Submitted by KarmaCut132 t3_10mab6p in MachineLearning
I'm new to CTC. After learning about CTC and its application in End2End training for Speech Recognition, I figured that if we want to generate a target sequence (transcript), given a source sequence features, we could use the vanilla Encoder-Decoder architecture in Transformer (also used in T5, BART, etc) alone, without the need of CTC, yet why people are only using CTC for End2End Speech Recoginition, or using hybrid of CTC and Decoder in some papers ?
Thanks.
albertzeyer t1_j65rtdq wrote
What do you mean? There are many such papers where people only use attention-based encoder-decoder (AED) for speech recognition. Some random papers:
See my Phd thesis for some overview over CTC, AED, RNN-T and other approaches: https://www-i6.informatik.rwth-aachen.de/publications/download/1223/Zeyer--2022.pdf
I call this "sequence-to-sequence architecture".

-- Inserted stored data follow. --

Computed values

formula & space group & system & method & remark & result & experimental value \\
\hline
LuIrSn & P-62m & - & HSE06 & - & calculated band gap 0.00 eV & - \\
Rb$_2$ZrBr$_6$ & - & (111) film, ~12 Å thick, indexed on the ordered crystal's axes, outermost Rb replaced by K & HSE06 & - & electron affinity 3.29 eV & - \\
Ti$_4$GeSi(101) surface & P4/mcc & 9.6 Å thin film & optB86b-vdW & - & work function 3.83 eV & - \\
MgTl2SiTe4 & I-42m & (100) surface, 16.7 Å film & r²SCAN+SOC & doubtful: it includes the strain energy of another functional's geometry & surface energy 0.17 J/m2 & - \\
Fe$_3$AlSi$_2$ & P4/mmm & - & HSE06 & doubtful: it includes the strain energy of another functional's geometry & formation energy 0.00 eV/atom & - \\
chalcopyrite CuInTe$_2$ & - & - & DD-PBE0 & - & calculated widest gap near the Fermi level 0.560 eV; calculated gap between filled and empty levels 0.560 eV & band gap = 0.94 eV (chalcopyrite, single crystal, 1.1e+17 carriers per cm³, 300 K, p-type, as-grown with slight In excess, optical absorption) \\
Ni$_5$AlAs & P4/mmm & neutral $\mathrm{V_{Ni}}$ (10-fold site), 28 atoms/cell & r²SCAN & - & mean outward shift of the defect site's first shell of neighbours -0.024 Å; largest shift of a host atom 0.073 Å & - \\
Zr$_2$Ni$_3$ & Cmce & - & r²SCAN & - & formation energy -0.38 eV/atom & - \\
LaCo$_2$AsN(100) surface & Cmcm & 3.7 Å thin film & PBEsol & - & work function 3.45 eV & - \\
CrFCl$_2$ & Immm & - & r²SCAN+rVV10 & - & lattice constant a 3.357 Å; lattice constant b 3.810 Å; lattice constant c 11.69 Å & - \\
Cs$_2$CaZn$_2$Se$_2$S$_2$ & C2/m & - & HSE06 & - & shear modulus (Hill average) 16.47 GPa; Young's modulus (Hill average) 40.77 GPa; energy of mixing from Cs2CaZn2S4 and Cs2CaZn2Se4 in the C2/m structure 12.73 meV/atom; Poisson's ratio (Hill average) 0.238; longitudinal speed of sound in a polycrystal 3.358 km/s; transverse speed of sound in a polycrystal 1.970 km/s & - \\
Ba$_2$IrMnO$_6$ & Fm$\bar{3}$m & neutral $\mathrm{V_{Ir}}$, 40 atoms/cell & r²SCAN & doubtful & density of states within about 0.4 eV of the Fermi level 0.428 states/eV per atom; spin polarisation near the Fermi level 63.03 %; net spin moment of the cell 21.17 μB & - \\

I think most people nowadays use RNN-T.
Some people use CTC just because of its simplicity, and also it might be more stable, behave more sane on long sequences, where AED might break, and online streaming is simpler than AED.
AED is clearly better than CTC. But RNN-T is also better than CTC.
Of course, a combination is yet better than both. So AED+CTC is better than both AED or CTC alone. And ESPnet, a very popular open source framework, has this implemented, so many people just use that.